6 Hypothesis Tests

6.1 Basic Ideas

In this section, we test hypotheses using data-driven methods that assume much less about the data generating process. There are two main ways to conduct a hypothesis test to do so: inverting a confidence interval and imposing the null.

Invert a CI.

One main way to conduct hypothesis tests is to examine whether a confidence interval contains a hypothesized value. We then use this decision rule

reject the null if value falls outside of the interval
fail to reject the null if value falls inside of the interval

Code

sample_dat <- USArrests$Murder
sample_mean <- mean(sample_dat)

n <- length(sample_dat)
Jmeans <- sapply(1:n, function(i){
    dati <- sample_dat[-i]
    mean(dati)
})
hist(Jmeans, breaks=25,
    border=NA, xlim=c(7.5,8.1),
    main='', xlab=expression( bar(X)[-i]))
# CI
ci_95 <- quantile(Jmeans, probs=c(.025, .975))
abline(v=ci_95, lwd=2)
# H0: mean=8
abline(v=8, col=2, lwd=2)

Impose the Null.

We can also compute a null distribution: the sampling distribution of the statistic under the null hypothesis (assuming your null hypothesis was true). We use the bootstrap to loop through a large number of “resamples”. In each iteration of the loop, we impose the null hypothesis and re-estimate the statistic of interest. We then calculate the range of the statistic across all resamples and compare how extreme the original value we observed is. We use a 95% confidence interval of the null distribution to create a rejection region.

Code

sample_dat <- USArrests$Murder
sample_mean <- mean(sample_dat)

# Bootstrap NULL: mean=8
set.seed(1)
Bmeans0 <- sapply(1:10^4, function(i) {
    dat_b <- sample(sample_dat, replace=T) 
    mean_b <- mean(dat_b) + (8 - sample_mean) # impose the null by recentering
    return(mean_b)
})
hist(Bmeans0, breaks=25, border=NA,
    main='', xlab=expression( bar(X)[b]) )
ci_95 <- quantile(Bmeans0, probs=c(.025, .975)) # critical region
abline(v=ci_95, lwd=2)
abline(v=sample_mean, lwd=2, col=2)

6.2 Default Statistics

p-values.

This is the frequency you would see something as extreme as your statistic when sampling from the null distribution.

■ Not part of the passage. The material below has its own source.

As measured, unstrained ZnO (wurtzite, P63mc) has a band gap of 3.37 eV (bulk). rock-salt ZnO (Fm-3m) (+1% biaxial strain in the (001) plane, other dimensions held) was studied in GW (G0W0 from PBE), where its calculated direct gap Eg,dir equals 3.164 eV. Within PBE0, Ge₃Si₁₁ (R3m) is found to have a calculated direct gap Eg,dir of 2.437 eV. Within HSE06@PBE, W₄SSe₇ (P3m1) is found to have a calculated direct gap Eg,dir of 1.596 eV. When BaSi2 (Pnma) is measured, the smallest direct gap is 1.39 eV (film, 500 nm, 295 K, direct absorption edge from photocurrent spectrum). orthorhombic barium disilicide (Pnma) was studied in DFT-PBE, where its calculated direct gap Eg,dir equals 0.878 eV. Pb₂TeSeO₆ (Pm) was studied in PBE0@PBE, where its calculated direct gap Eg,dir equals 4.308 eV. Al2NP (R3m) (+1.6% uniaxial strain along [1-100]) was studied in DFT-PBE (remark: doubtful: the gap is so narrow that the bands may be crossed or inverted), where its calculated direct gap Eg,dir equals 0.206 eV. When CdZn4S5 (alloy, F-43m) is measured, the band gap is 3.25 eV (film, 190 nm, optical absorption). Within DFT (LDA), CdZn₄S₅ (R3m) (-1% uniaxial deformation along [0001]) is found to have a calculated direct gap Eg,dir of 1.685 eV. YGaAl₂N₄ (P4̄2m) (+1% uniaxial deformation along [001]) was studied in HSE06@PBE, where its calculated direct gap Eg,dir equals 3.783 eV. Within HSE06@PBE, InAl3O6 (R3) (+2.4% biaxial strain in the (0001) plane) is found to have a calculated direct gap Eg,dir of 5.053 eV. Within DFT-PBE, a sheet of VReS4 (on the lattice of MoReS4) is found to have a calculated direct gap Eg,dir of 1.194 eV. Within DFT (LDA), Pb₂ZrSnO₆ (Amm2) is found to have a calculated direct gap Eg,dir of 2.257 eV. HfGe₂SiO₈ (Pmmm) (+1% uniaxial deformation along [001]) was studied in HSE06@PBE, where its calculated direct gap Eg,dir equals 3.445 eV. When unstrained HfO2 (phase not stated) is measured, the smallest direct gap is 5.9 eV. orthorhombic-I hafnia (+1.6% equibiaxial strain in (100), other strain components zero) was studied in HSE06@PBE, where its calculated direct gap Eg,dir equals 5.830 eV. Within GW (G0W0 from PBEsol), lanthanum tantalate (LaTaO₄) (I4̄m2) is found to have a calculated direct gap Eg,dir of 4.551 eV. Within DFT-PBE, PZO (PbZrO₃) (Amm2) (+3% equibiaxial strain in (100), other strain components zero) is found to have a calculated direct gap Eg,dir of 2.908 eV. Within GW (G0W0 from PBE), ScGaAl2N4 (Pm) (+4.5% biaxial strain in the (010) plane) is found to have a calculated direct gap Eg,dir of 4.031 eV. Measurements on MgZnO2 (alloy, P63mc) find a band gap of 4.5 eV (film). MgZnO₂ (Cm) (at 12 GPa) was studied in DFT (LDA), where its calculated direct gap Eg,dir equals 2.037 eV. MgCdF₄ (Cmmm) (+0.5% (001) biaxial strain) was studied in HSE06@PBE, where its calculated direct gap Eg,dir equals 6.500 eV. Within DFT-HSE06, GeS2 (P42/nmc) is found to have a calculated direct gap Eg,dir of 2.422 eV. Within HSE06@PBE, an ultrathin sheet of hafnium disulphide (HfS₂) is found to have a calculated direct gap Eg,dir of 3.181 eV. Within DFT-r2SCAN, Al₆AsSb₅ (Cm) is found to have a calculated direct gap Eg,dir of 1.229 eV. In₂AlP₂As (Cm) (-2% uniaxial deformation along [010]) was studied in DFT-PBE, where its calculated direct gap Eg,dir equals 0.845 eV. Within DFT-PBE, Sr2HfPbO6 (P4/mmm) (remark: doubtful) is found to have a calculated direct gap Eg,dir of 1.163 eV. Measurements on SiO2 (P42/mnm) find an optical gap of 8.75 eV (single crystal, 290 K, optical absorption threshold). orthorhombic tridymite (SiO2) (C2221) was studied in RPBE, where its calculated direct gap Eg,dir equals 5.509 eV. Within HSE06@PBE, ZnHgI₄ (P4̄m2) (-2.4% strain along [100], no Poisson relaxation) is found to have a calculated direct gap Eg,dir of 2.433 eV. Within HSE06@PBE, Li6F5Br (P2/m) (at 6 GPa) is found to have a calculated direct gap Eg,dir of 4.885 eV. Sr₂ZrTiO₆ (Pmm2) (at 8 GPa) was studied in DFT-PBEsol, where its calculated direct gap Eg,dir equals 2.630 eV. Within DFT-HSE06, Pb₄SSeTe₂ (R3m) (+2% (0001) biaxial strain) (remark: doubtful: the step to a band edge, which was taken from another method's bands, may not hold here) is found to have a calculated direct gap Eg,dir of 0.820 eV. Within GW (G0W0 from PBEsol), BeZn₃S₄ (P3m1) (+2% (112̄0) biaxial strain) is found to have a calculated direct gap Eg,dir of 3.506 eV. Within HSEsol, Pb₂MgSeTe₂ (P3̄m1) is found to have a calculated direct gap Eg,dir of 1.158 eV. Within GW (G0W0 from PBE), BaCa₂As₂ (P3̄m1) is found to have a calculated direct gap Eg,dir of 2.314 eV. Within PBE+D3(BJ), LiScS₂ (P3m1) (+2% (0001) biaxial strain) is found to have a calculated direct gap Eg,dir of 1.701 eV.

There are three associated tests: the two-sided test (observed statistic is extremely high or low) or one of the one-sided tests (observed statistic is extremely low, observed statistic is extremely high). E.g.

\(HA: \bar{X} > 8\) implies a right tail test
\(HA: \bar{X} < 8\) implies a left tail test
\(HA: \bar{X} \neq 8\) implies a two tail test

In any case, typically “p<.05: statistically significant” and “p>.05: not statistically significant”.

One sided example

Code

# One-Sided Test, ALTERNATIVE: mean > 8
# Prob( boot0_means > sample_mean) 
Fhat0 <- ecdf(Bmeans0) # Right tail
plot(Fhat0,
    xlab=expression( beta[b] ),
    main='Null Bootstrap Distribution for means', font.main=1)
abline(v=sample_mean, col='red')

Code


p <- 1- Fhat0(sample_mean) #Right Tail
if(p >.05){
    message('fail to reject the null that sample_mean=8, at the 5% level')
} else {
    message('reject the null that sample_mean=8 in favor of >8, at the 5% level')
}

Two sided example

Code

# Two-Sided Test, ALTERNATIVE: mean < 8 or mean >8
# Prob(boot0_means > sample_mean or -boot0_means < sample_mean)

Fhat0 <- ecdf(Bmeans0)
p_left <- Fhat0(sample_mean) #Left Tail
p_right <- 1 - Fhat0(sample_mean) #Right Tail
p <- 2*min(p_left, p_right)

if(p >.05){
    message('fail to reject the null that sample_mean=8 at the 5% level')
} else {
    message('reject the null that sample_mean=8 in favor of either <8 or >8 at the 5% level')
}

t-values.

A t-value standardizes the statistic you are using for hypothesis testing: \[ t = (\hat{\mu} - \mu_{0}) / \hat{s_{\mu}} \]

Code

jack_se <- sd(Jmeans)
mean0 <- 8
jack_t <- (sample_mean - mean0)/jack_se

# Note that you can also use a corrected se
# jack_se <- sqrt((n-1)/n) * sd(Jmeans)

There are several benefits to this:

makes the statistic comparable across different studies
makes the null distribution not depend on theoretical parameters (\(\sigma\))
makes the null distribution theoretically known asymptotically (approximately)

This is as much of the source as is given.